CoAdvantage- Remote work is likely here to stay, and its increased use raises some interesting questions around recruiting.
One potential implication is that employers can expand recruitment efforts from their local area to nationwide (or beyond). “As talent becomes more of a national marketplace, some of my clients have been contemplating the idea of having more of a national approach,” says Catherine Hartmann, rewards practice leader at industry advisory group Willis Towers Watson (WTW) North America, told The Washington Post.
So, if a New York- or San Francisco-based employer can now hire workers from Ohio or New Mexico or Vermont, where the cost of living is lower and people are accustomed to lower paychecks, can employers in expensive areas now reduce salaries?
Indeed, given that remote work often reduces employee expenses even in high cost-of-living areas because workers no longer have to commute and come into the office. That too could encourage employers to reduce salaries commensurately.
Be wary of inadvertent discrimination, however.
Imagine if you make a new hire from a lower-cost area (say, Des Moines, Iowa) at a lower salary.
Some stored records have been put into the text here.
Reported measurements

BiI (C2/m) by measurement -> unit cell a = 14.386 Å, b = 4.43 Å, c = 10.493 Å
Ba2FeReO6 (Fm-3m) by measurement -> unit cell a = 8.05 Å
MgAl2O4 (Fd-3m) by measurement -> unit cell a = 8.05 Å, 9.32 Å³ per atom
C4H4F2IN (P21/c, 90 K) by measurement -> unit cell 13.28 Å³ per atom
Ho2O2S (P-3m1, powder) by measurement -> unit cell c = 6.573 Å
SrMnBi2 (I4/mmm) by measurement -> unit cell a = 4.58 Å, c = 23.13 Å
GdSbTe (P4/nmm, tetragonal ZrSiS-type) by measurement -> unit cell a = 4.31 Å, c = 9.123 Å
C12H26Cl2N2O4Pd (P-1, 100 K) by measurement -> unit cell 8.47 Å³ per atom
MnB (Cmcm) by measurement -> unit cell a = 3.01 Å, b = 7.639 Å, c = 2.942 Å
SrYbSi4N7 (P63mc, hexagonal BaYbSi4N7 type) by measurement -> unit cell a = 5.988 Å, c = 9.75 Å
CaRu2P2 (I4/mmm) by measurement -> unit cell a = 4.046 Å, c = 9.771 Å
LiN3 (C2/m) by measurement -> unit cell a = 5.627 Å, b = 3.319 Å, c = 4.979 Å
Measured properties

SiC (4H, donor, for N) | lab-measured | defect level below the conduction band 0.052 eV
Ge (second acceptor level (2-/-) of E centre, free energy of ionisation, for P-vacancy pair, 220 K) | lab-measured | defect level below the conduction band 0.19 eV
Si (acceptor, substitutional, for Rh) | lab-measured | defect level below the conduction band 0.31 eV
FeSi2 (ceramic, low-temperature semiconducting phase, donor, Fe0.95Co0.05Si2, for Co) | lab-measured | defect level below the conduction band 0.0245 eV
Si (interstitial Mn, donor, 0/+ transition, for Mn) | lab-measured | defect level below the conduction band 0.46 eV
Si (donor, singly ionized pair, for S pair) | lab-measured | defect level below the conduction band 0.38 eV
Si (interstitial B, acceptor (-/0), negative-U, two-electron emission, for B) | lab-measured | defect level below the conduction band 0.45 eV
Ge (second acceptor level of double acceptor, for Fe) | lab-measured | defect level below the conduction band 0.27 eV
Ca5In2Sb6 possesses a band gap of 0.64 eV. CaSiN2 (orthorhombic) is a wide-gap material whose band gap is 4.16 eV.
Laboratory data

Cu (oxygen-free copper) | measured | linear thermal expansion coefficient 17 10⁻⁶/K
CaCO3 (R-3c, calcite, along c) | measured | linear thermal expansion coefficient 26 10⁻⁶/K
Experimental results

composition & method & density [g/cm³] \\
\hline
GeBi4Te7 (trigonal, calculated from X-ray cell) & experiment & 7.638 \\
La0.77B6 (metal-deficient limit of homogeneity range) & experiment & 3.98 \\
SiO2 (α-cristobalite (high-temperature form, cubic), 773 K) & experiment & 2.2 \\
Sn4SI6 (monoclinic, directly measured density) & experiment & 5.31 \\
Co(NH3)5Cl3 (given as specific gravity) & experiment & 1.819 \\
K4Fe(CN)6(H2O)3 & experiment & 1.89 \\
SiO2 (polycrystal, α-quartz) & experiment & 2.645 \\
Te (P3121, hexagonal) & experiment & 6.25 \\
ZnSO4 & experiment & 3.8 \\
TiO2 (P42/mnm, rutile, 273 K) & experiment & 4.261 \\
Bi2Te3 & experiment & 7.86 \\
Na (cubic, 293 K) & experiment & 0.968 \\
Pd77.5Cu6Si16.5 (amorphous) & experiment & 10.52 \\
Pt0.826Rh0.174 (Pt-10 wt% Rh alloy) & experiment & 19.97 \\
GeSe4 (amorphous, 293 K) & experiment & 4.372 \\
CsSbSe2 (P21/c) & experiment & 4.92 \\
ThS2 & experiment & 7.3 \\
Cd2Nb2O7 (cubic, 298 K) & experiment & 6.28 \\
Sn (298 K) & experiment & 7.3 \\
Ag (initial density of shock samples) & experiment & 10.49 \\
C (graphite, compact synthetic graphite) & experiment & 2.25 \\
BaZn0.5Re0.5O3 (perovskite, from unit-cell volume) & experiment & 7.757 \\
Fe2O3 (maghemite (γ)) & experiment & 4.87 \\
ZnCl2 (P42/nmc, β, calculated from lattice parameters) & experiment & 3.09 \\
Mg(H2O)6(N5)2(H2O)4 (205 K) & experiment & 1.437 \\
HBO2 (orthorhombic) & experiment & 1.784 \\
Na2MoO4(H2O)2 (Pbca, 298 K) & experiment & 2.51 \\
CsGa(SeO4)2(H2O)12 & experiment & 2.342 \\
MnSiO3 (rhodonite, specific gravity of mineral) & experiment & 3.5 \\
ZrO2 (cubic) & experiment & 6.27 \\
CoAl (Pm-3m, B2) & experiment & 6.14 \\
UO2CO3(H2O) (blatonite, from X-ray cell) & experiment & 4.02 \\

In the laboratory, LiIO3 (for I-O) shows a bond length of 1.817 Å.
According to lab measurements, Y (P63/mmc, hcp (A3), for Y-Y, 298 K) has a bond length of 3.556 Å.
According to lab measurements, Na1.67Mg0.67Al10.33O17 (β″-alumina, Al(3)-O(4), octahedral site, for Al-O) has a bond length of 1.947 Å.
According to lab measurements, OsAs2 (loellingite, four of the six metal-anion bonds, for Os-As, 298 K) has a bond length of 2.477 Å.
According to lab measurements, KCrS2 (shortest Cr-Cr distance, not a Cr-S bond, for Cr-Cr) has a bond length of 3.62 Å.
According to lab measurements, FeCr2S4 (Fd-3m, spinel, for Cr-S) has a bond length of 2.403 Å.
According to lab measurements, CuS (P63/mmc, covellite, for S-S) has a bond length of 2.094 Å.
In the laboratory, C (diamond, for C-C) shows a bond length of 1.54 Å.
In the laboratory, (NH4)2Ru(NO)Cl5 (Cl trans to NO, for Ru-Cl) shows a bond length of 2.357 Å.
In the laboratory, Cr (bcc, for Cr-Cr, 293 K) shows a bond length of 2.498 Å.
According to lab measurements, Tb (α, hP2, for Tb-Tb, 298 K) has a bond length of 3.528 Å.
In the laboratory, Cs2Ti3Nb12Cl27O8 (mean, inner O ligand, for Nb-O) shows a bond length of 2.001 Å.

Experimental results

Researchers measured KPO3 (potassium hexametaphosphate) and found that its melting point is 810 °C.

Values from experiment

Researchers measured PbTe (valence band edge, single ellipsoid, units of m0, longitudinal) and found that its hole mass is 0.31 m_e.
Researchers measured GaSb (F-43m, zincblende, 298 K) and found that its hole mass is 0.44 m_e.
When C (Fd-3m, diamond, approximate) is measured, the hole mass is 0.7 m_e.
Researchers measured PbSe (low temperature, longitudinal) and found that its hole mass is 0.078 m_e.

composition, source, melting point [K]
W (Im-3m), lab-measured, 3695
Mg4Ta2O9 (P-3c1), lab-measured, 2098
ZrC (Fm-3m), lab-measured, 3803
NaF (Fm-3m), lab-measured, 1269
MnP (Pnma), lab-measured, 1413
"NaK2Sb (P63/mmc, polycrystal)", lab-measured, 891
"C10H10Fe (P21/c, powder)", lab-measured, 447.8
K3Bi2 (C2/c), lab-measured, 718
"GdF3 (P63/mmc, powder)", lab-measured, 1525
La3S4 (I-43d), lab-measured, 2383
LiIn (Fd-3m), lab-measured, 908
C14H16CuF12N2O2 (Pna21), lab-measured, 425
AgVO3 (C2/m), lab-measured, 749
La2Ti2O7 (Cmcm), lab-measured, 2063
Ag2Te (Im-3m), lab-measured, 1233
Sr2AlNbO6 (Fm-3m), lab-measured, 2063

Experimental results

| composition | reflectance [%], experimental |
|---|---|
| Ni (at 2000 nm, polished, near-normal incidence) | 84 |
| PbCO3 (cerussite, polished section, visible light) | 10 |
| Ni (at 3000 nm, polished) | 87 |
| Pb5Sb4S11 (at 420 nm, boulangerite, minimum) | 40 |
| Ag (at 600 nm, polished metal) | 92 |
| Al (at 9000 nm, polished surface) | 97 |
| FeS2 (marcasite, green light, mean over orientations) | 52 |
| Pb3Sb8S15 (C2/c, at 640 nm, fülöppite, R1, lower polarised reflectance) | 28 |
| Ni (at 600 nm, polished, 293 K) | 65 |
| CaWO4 (at 546 nm, scheelite, in air, ordinary ray, natural mineral, in the basal plane) | 9.8 |
| Al (at 124 nm) | 93 |
| Ta (at 4000 nm) | 93 |
| Co (at 12000 nm, polished, near-normal incidence) | 97 |
| C (at 1000 nm, graphite, mean over randomly oriented grains, unpolarised, in air) | 18 |
| Rh (film, at 650 nm, freshly evaporated opaque film) | 81 |
| Co2CuS4 (carrollite, visible light) | 43 |
| CoFe (wairauite, in air, visible light, rounded) | 54 |
| Cu9S5 (at 580 nm, digenite) | 20 |
| C (at 10000 nm, graphite) | 59 |
| NiS (at 700 nm, millerite, minimum) | 58 |
| Au (at 580 nm, native gold) | 83 |
| Au (film, at 2000 nm) | 98 |
| Bi2Te2S (R-3m, at 580 nm, tetradymite, R1, lower of the two polarised reflectances) | 53 |
| Al (at 850 nm) | 86 |
| Ag2Hg3 (Im-3m, at 700 nm, moschellandsbergite (γ-phase silver amalgam), cubic) | 86 |
| HgS (at 700 nm, cinnabar, minimum) | 26 |
| PbHgCu3BiSe5 (at 640 nm, petrovicite, R2, polished section) | 46 |
| NiAs2 (at 546 nm, pararammelsbergite, R1, minimum polarised reflectance in air) | 59 |
| PbSe (at 619.9 nm) | 51 |
| Rb (at 640.9 nm) | 84 |
| C (P63/mmc, at 650 nm, graphite, along c) | 7 |
| Pd4Cu3Zn (at 589 nm, bortnikovite, tetragonal, natural mineral with minor Pt and Fe) | 63 |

Measured properties

- SiC (liquid metal, with Al, 1373 K): work of adhesion (measured) 1.4 J/m²
- TiC (ceramic, liquid metal, reactive wetting, after 120 min in argon, with Al0.9957Cu0.0043, 1073 K): work of adhesion (measured) 1.3 J/m²
- CrB2 (liquid metal, with Ni): work of adhesion (measured) 3.3 J/m²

Then you have a current employee with a far higher salary who moves to Des Moines to work remotely. Now you have two workers in the same place making wildly different money.
“You don’t want to have this situation where perhaps somebody was hired in a lower-cost area and then a ‘more expensive’ employee from San Francisco moves in. And then all of a sudden you have this disparity in pay,” Erica Brescia, the COO of GitHub, a site for hosting software code, told The Economist.
The situation may be legally defensible, but it has the potential to create problems for HR, employee relations, and maybe even regulatory compliance. Remember that disparate impact can be the basis for action just as much as outright discrimination.
Ultimately, location is only one aspect of salary-setting, and maybe not even the most important.
All of that said, these questions may well be much ado about nothing, and many of these concerns may never coalesce into full-blown problems.
• For one thing, only 26% of employers, according to a WTW survey, say they would base compensation for remote workers on location.
• Plus, it’s unlikely that very many employers will permanently shift to nothing-but-remote work. Remote work is probably here to stay, but in a hybrid form that includes at least some time in the office.
• Finally, location is only one factor in setting compensation. In a competitive job market, particularly in sectors with worker shortages, it’s supply-and-demand that will set the salary, not location.